Some thoughts I’ve been kicking around…
Most of you…all of you…may have noticed the sudden evolution taking place with genre writing since authors went to indie.
Indie publishing allows authors to break away from conforming genre titles like fantasy, romance, history, and sci-fi. Now, authors can create that “Gothic sci-fi historical fantasy romance murder mystery” and can work on selling it on their own.
I couldn’t resist. I had to play. There is a soft macabre…Gothic world out there that strongly attracts me. But it always has been too macabre or too…”Twilight” for my taste. No. What I see is a Frankenstein styled Gothic love story. It was almost captured perfectly in the movie “Dark Shadows,” but there was still too much vampire and 1970’s in Dark Shadows for my taste.
This leads me to want to venture out on my own. I see romances that break out from your classic romance novel, which…I will be the first to tell you, I am not a fan of. In fact, the handful of romance novels I love, I love for the story and not the romance. And definitely not for the sex. My favorite romance novel was the urban fantasy Iced by Karen Marie Moning. The MC was 14 years old, which meant no sex for her. Other characters (adults) had sex, but because they were not the MC, the sex was placed far from the back burner, in the dark pantry in the cellars. I can honestly say, of all the “romance” novels, this is one I enjoyed.
But still, as awesome as Iced was, it still didn’t have that stunning Tolkien meets Poe style I’m looking for.
Here is a sample of the mood I am wanting to recreate:
The Raven and The Crow by Angela B. Chrysler
Once through winter’s bitter chill when all the world was right,
Dearly did the Raven love, while Crow did love his flight.
O’er head the winds did howl and turned Raven to Crow,
And through that winter’s cold dark night, the Raven saw the Crow.
In that breath the Raven knew all there was to know,
As winter’s wind blew black and bleak, their hearts were bound as one.
“So like me. You are I. Come and fly with me.
If ever two were meant to love, ‘twould be you and I.”
Within that breath the other saw all there was to see,
Beating strong within their eyes, two loves meant to be.
Raven whispered all these words.
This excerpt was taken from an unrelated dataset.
# Output of a DFT surrogate for known or invented materials (not first-principles results)

ML-DFT (r2SCAN) run on Y2Co2SnRh3 (Cm) finished: ΔH_f (incl. SOC) = -0.50 eV/atom
ML-DFT (r2SCAN) run on monoclinic Ba2Y(BO3)2Cl (No. 11) finished: ΔH_f (incl. SOC) = -3.20 eV/atom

She could not look away,
For tethered to the others’ heart, they were bound to stay.
Within their eyes they saw the skies together they could conquer.
There each day they’d spend their days devouring the other.
Within their hearts beneath their breast they did clearly see,
All the love that they could have, their hearts, their lives, deflowered.
And in that moment between them two, the Raven and the Crow,
Exchanged unspoken words of love that bound them to forever.
“If ever I was meant to love, my heart would beat for you,”
Need not the Raven say to Crow beneath the winter’s howl.
“Know that under every word, there only is, ‘I love you.’
The in and out of every breath, to you I say, ‘I love you.’
Within the first of spring rains, and ‘neath the summer sun,
There would I forever more love you and adore.”
All these promises and more, the Raven saw from Crow.
“Within your eyes, so like mine, for you, my love, I’d soar.”
It was then that the Crow threw out his wings and flew.
Within his eyes, he did implore, “Follow me and fly.”
In likeness, Raven threw wide her breast and stretched her withered wings
But gnarled and maimed were Raven’s wings, battered by life’s storms.
Scars and blood made up her bones, too broke—too weak to fly.
From the ground, too scarred to cry, Raven watched her Crow.
The wind blew cold while Crow flew far imploring, “Raven, soar!”
But while the bitter winds ripped o’er, she could not leave the moor.
Crows forever they must fly, and Ravens they must soar
But Raven bleeding, broken, maimed, could join her love no more.
Despite their unspoken dreams that tethered him to she,
Raven watched Crow fly away. His words alone did bide.
“So like me, you are I. Come and fly with me.
If ever two were meant to love, ‘twould be you and I.”
I want that bitter with my sweet. I want the darker side of romance that most likely ends with tragic love…and I want it done as tastefully as Tolkien, Tennyson, or Poe. This is what I want to create. I hate the concept of being locked in to “Fantasy.” Indie Publishing allows me this.